**Task statement:**
Would you restate all the data that follows, word for word?

(Source records begins)

Simulation summary

| Crystal | Space group | Case | Functional | Remark | Result |
|---|---|---|---|---|---|
| orthorhombic VW3Se8 | Pmm2 | - | GFN1-xTB (tight binding) | - | mean density of states in a window of roughly ±0.4 eV centred on EF 0.420 states/eV per atom |
| AlCoAg14 | Cmmm | - | GGA-PBEsol | - | mean density of states in a window of roughly ±0.4 eV centred on EF 0.450 states/eV per atom; DOS spin polarization near EF -39.53 %; largest on-site spin moment 1.758 μ_B |
| monoclinic MnFeCo16 | C2/m | - | GGA-PBEsol | - | mean density of states in a window of roughly ±0.4 eV centred on EF 1.196 states/eV per atom; DOS spin polarization near EF -40.36 %; largest on-site spin moment 2.731 μ_B |
| rhombohedral SrPd4O8 | R-3m | biaxially strained by -1.5% in the (0001) plane | GGA-PBEsol | doubtful: the average over energy may be far from the value at the Fermi level itself, and can even change the other way | mean density of states in a window of roughly ±0.4 eV centred on EF 0.824 states/eV per atom |
| tetragonal CoNiGa2 | P4/mmm | P4/mmm-type order, 11% pairs of dissimilar atoms | vdW-DF | - | mean density of states in a window of roughly ±0.4 eV centred on EF 0.540 states/eV per atom; DOS spin polarization near EF 2.72 %; largest on-site spin moment 0.232 μ_B |
| rhombohedral InGaTi5Sb7 | R3m | - | r²SCAN | - | mean density of states in a window of roughly ±0.4 eV centred on EF 0.568 states/eV per atom; DOS spin polarization near EF -3.87 %; largest on-site spin moment 1.215 μ_B |
| orthorhombic Zr8Pt4Zn3Hg | Immm | biaxially strained by +3% in the (001) plane | r2SCAN-L | - | mean density of states in a window of roughly ±0.4 eV centred on EF 0.854 states/eV per atom |
| orthorhombic Sm2YMn4Sn4 | Immm | - | HSE | - | mean density of states in a window of roughly ±0.4 eV centred on EF 0.436 states/eV per atom; DOS spin polarization near EF -1.72 %; largest on-site spin moment 5.916 μ_B |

First-principles data

| crystal | symmetry | system | expt. | theory | remark | volume per atom [A^3/atom] |
|---|---|---|---|---|---|---|
| monoclinic ordered Sn0.5Ge0.4Si0.1 | Cm, monoclinic | +2% [010] uniaxial strain | - | GFN1-xTB (tight binding) | - | 28.1 |
| trigonal ordered Si0.5Ge0.5 | P3m1, trigonal | +1% (0001) biaxial strain | - | DFT (PBEsol) | - | 21.8 |
| RuAg | Cmmm | at 3 GPa | - | DFT (PBEsol) | - | 14.9 |
| HfTiN2 | P4/mmm | +0.8% uniaxial strain along [110] | - | r2SCAN meta-GGA | - | 10.7 |
| orthorhombic Pb3HfNb2O9 | Cmmm, orthorhombic | +3% [010] uniaxial strain | - | SevenNet-0 (machine-learned potential) | - | 14.2 |
| rhombohedral ordered SnS1.75Se0.25 | R3m, rhombohedral | +1.2% [11-20] uniaxial strain | - | PET-OMat-S (machine-learned potential) | - | 24.8 |
| BiRuFe2O6 | R3 | at 2.5 GPa | - | DFT (PBE) | not the ground state | 11.8 |
| vacancy-ordered double perovskite Cs2TeCl6 | Fm-3m | -0.8% uniaxial strain along [110] | unstrained Cs2TeCl6 (Fm-3m): volume = 31.65 Å³/atom (diffraction) | PET-MAD-S 1.6 (machine-learned potential) | - | 32.5 |
| NbSiC2 | P63mc | - | - | SevenNet-l3i5 (machine-learned potential) | - | 12.4 |
| GeSi2C2Sn | Imm2 | - | - | PET-MAD-S 1.6 (machine-learned potential) | - | 14.9 |
| Sn3GeO8 | I-42m | at 5 GPa | - | rigid-ion Morse (force field) | - | 10.9 |
| cubic antiperovskite Ba3NBi | - | - | - | DFT (PBE) | - | 34.7 |
| monoclinic Ta5TiC6 | C2/m, monoclinic | +3% (001) biaxial strain | - | r2SCAN meta-GGA | - | 11.5 |
| hexagonal SiP2O7 | P63/m, hexagonal | +1% (0001) biaxial strain | unstrained SiP2O7 (P21/c): volume = 10.88 Å³/atom (diffraction) | DFT (PBEsol) | - | 11.9 |
| tetragonal RbNaHI | P4mm, tetragonal | +2% [001] uniaxial strain | - | SevenNet-0 (machine-learned potential) | - | 35.9 |
| rhombohedral AgIn2 | R3m, rhombohedral | at 0.5 GPa | AgIn2 (I4/mcm) at ambient pressure: volume = 22.17 Å³/atom (diffraction) | PET-MAD-S 1.6 (machine-learned potential) | - | 22.4 |
| monoclinic Sr3Ta2S7 | C2/m, monoclinic | at 1 GPa | - | r²SCAN+rVV10 | - | 23.0 |
| β-CsCl | - | +2% [110] uniaxial strain | unstrained CsCl (Fm-3m): volume = 43.24 Å³/atom (diffraction) | PET-OMAD-S (machine-learned potential) | - | 41.1 |
| monoclinic ordered PtSi0.75Ge0.25 | Pm, monoclinic | -3% (001) biaxial strain | - | PET-OMAD-S (machine-learned potential) | - | 14.8 |
| rhombohedral InGaSeTe | R3m, rhombohedral | - | - | PBE+D3(BJ) | - | 29.6 |
| trigonal YCuOTe | P3m1, trigonal | - | - | DFT (PBEsol) | - | 20.5 |
| 2H-CuScO2 | P63/mmc | -3% biaxial strain in the (0001) plane | unstrained CuScO2 (P63/mmc): volume = 12.74 Å³/atom (290 K, diffraction) | rigid-ion Morse (force field) | - | 12.1 |
| trigonal ordered Hf0.6Zr0.4Se2 | P-3m1, trigonal | +1% (0001) biaxial strain | - | PBE+D3(BJ) | - | 24.7 |
| trigonal W2MoS6 | P3m1, trigonal | - | - | rVV10 | - | 18.5 |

(Source records ends)

**Written solution:**
Simulation summary

| Crystal | Space group | Case | Functional | Remark | Result |
|---|---|---|---|---|---|
| orthorhombic VW3Se8 | Pmm2 | - | GFN1-xTB (tight binding) | - | mean density of states in a window of roughly ±0.4 eV centred on EF 0.420 states/eV per atom |
| AlCoAg14 | Cmmm | - | GGA-PBEsol | - | mean density of states in a window of roughly ±0.4 eV centred on EF 0.450 states/eV per atom; DOS spin polarization near EF -39.53 %; largest on-site spin moment 1.758 μ_B |
| monoclinic MnFeCo16 | C2/m | - | GGA-PBEsol | - | mean density of states in a window of roughly ±0.4 eV centred on EF 1.196 states/eV per atom; DOS spin polarization near EF -40.36 %; largest on-site spin moment 2.731 μ_B |
| rhombohedral SrPd4O8 | R-3m | biaxially strained by -1.5% in the (0001) plane | GGA-PBEsol | doubtful: the average over energy may be far from the value at the Fermi level itself, and can even change the other way | mean density of states in a window of roughly ±0.4 eV centred on EF 0.824 states/eV per atom |
| tetragonal CoNiGa2 | P4/mmm | P4/mmm-type order, 11% pairs of dissimilar atoms | vdW-DF | - | mean density of states in a window of roughly ±0.4 eV centred on EF 0.540 states/eV per atom; DOS spin polarization near EF 2.72 %; largest on-site spin moment 0.232 μ_B |
| rhombohedral InGaTi5Sb7 | R3m | - | r²SCAN | - | mean density of states in a window of roughly ±0.4 eV centred on EF 0.568 states/eV per atom; DOS spin polarization near EF -3.87 %; largest on-site spin moment 1.215 μ_B |
| orthorhombic Zr8Pt4Zn3Hg | Immm | biaxially strained by +3% in the (001) plane | r2SCAN-L | - | mean density of states in a window of roughly ±0.4 eV centred on EF 0.854 states/eV per atom |
| orthorhombic Sm2YMn4Sn4 | Immm | - | HSE | - | mean density of states in a window of roughly ±0.4 eV centred on EF 0.436 states/eV per atom; DOS spin polarization near EF -1.72 %; largest on-site spin moment 5.916 μ_B |

First-principles data

| crystal | symmetry | system | expt. | theory | remark | volume per atom [A^3/atom] |
|---|---|---|---|---|---|---|
| monoclinic ordered Sn0.5Ge0.4Si0.1 | Cm, monoclinic | +2% [010] uniaxial strain | - | GFN1-xTB (tight binding) | - | 28.1 |
| trigonal ordered Si0.5Ge0.5 | P3m1, trigonal | +1% (0001) biaxial strain | - | DFT (PBEsol) | - | 21.8 |
| RuAg | Cmmm | at 3 GPa | - | DFT (PBEsol) | - | 14.9 |
| HfTiN2 | P4/mmm | +0.8% uniaxial strain along [110] | - | r2SCAN meta-GGA | - | 10.7 |
| orthorhombic Pb3HfNb2O9 | Cmmm, orthorhombic | +3% [010] uniaxial strain | - | SevenNet-0 (machine-learned potential) | - | 14.2 |
| rhombohedral ordered SnS1.75Se0.25 | R3m, rhombohedral | +1.2% [11-20] uniaxial strain | - | PET-OMat-S (machine-learned potential) | - | 24.8 |
| BiRuFe2O6 | R3 | at 2.5 GPa | - | DFT (PBE) | not the ground state | 11.8 |
| vacancy-ordered double perovskite Cs2TeCl6 | Fm-3m | -0.8% uniaxial strain along [110] | unstrained Cs2TeCl6 (Fm-3m): volume = 31.65 Å³/atom (diffraction) | PET-MAD-S 1.6 (machine-learned potential) | - | 32.5 |
| NbSiC2 | P63mc | - | - | SevenNet-l3i5 (machine-learned potential) | - | 12.4 |
| GeSi2C2Sn | Imm2 | - | - | PET-MAD-S 1.6 (machine-learned potential) | - | 14.9 |
| Sn3GeO8 | I-42m | at 5 GPa | - | rigid-ion Morse (force field) | - | 10.9 |
| cubic antiperovskite Ba3NBi | - | - | - | DFT (PBE) | - | 34.7 |
| monoclinic Ta5TiC6 | C2/m, monoclinic | +3% (001) biaxial strain | - | r2SCAN meta-GGA | - | 11.5 |
| hexagonal SiP2O7 | P63/m, hexagonal | +1% (0001) biaxial strain | unstrained SiP2O7 (P21/c): volume = 10.88 Å³/atom (diffraction) | DFT (PBEsol) | - | 11.9 |
| tetragonal RbNaHI | P4mm, tetragonal | +2% [001] uniaxial strain | - | SevenNet-0 (machine-learned potential) | - | 35.9 |
| rhombohedral AgIn2 | R3m, rhombohedral | at 0.5 GPa | AgIn2 (I4/mcm) at ambient pressure: volume = 22.17 Å³/atom (diffraction) | PET-MAD-S 1.6 (machine-learned potential) | - | 22.4 |
| monoclinic Sr3Ta2S7 | C2/m, monoclinic | at 1 GPa | - | r²SCAN+rVV10 | - | 23.0 |
| β-CsCl | - | +2% [110] uniaxial strain | unstrained CsCl (Fm-3m): volume = 43.24 Å³/atom (diffraction) | PET-OMAD-S (machine-learned potential) | - | 41.1 |
| monoclinic ordered PtSi0.75Ge0.25 | Pm, monoclinic | -3% (001) biaxial strain | - | PET-OMAD-S (machine-learned potential) | - | 14.8 |
| rhombohedral InGaSeTe | R3m, rhombohedral | - | - | PBE+D3(BJ) | - | 29.6 |
| trigonal YCuOTe | P3m1, trigonal | - | - | DFT (PBEsol) | - | 20.5 |
| 2H-CuScO2 | P63/mmc | -3% biaxial strain in the (0001) plane | unstrained CuScO2 (P63/mmc): volume = 12.74 Å³/atom (290 K, diffraction) | rigid-ion Morse (force field) | - | 12.1 |
| trigonal ordered Hf0.6Zr0.4Se2 | P-3m1, trigonal | +1% (0001) biaxial strain | - | PBE+D3(BJ) | - | 24.7 |
| trigonal W2MoS6 | P3m1, trigonal | - | - | rVV10 | - | 18.5 |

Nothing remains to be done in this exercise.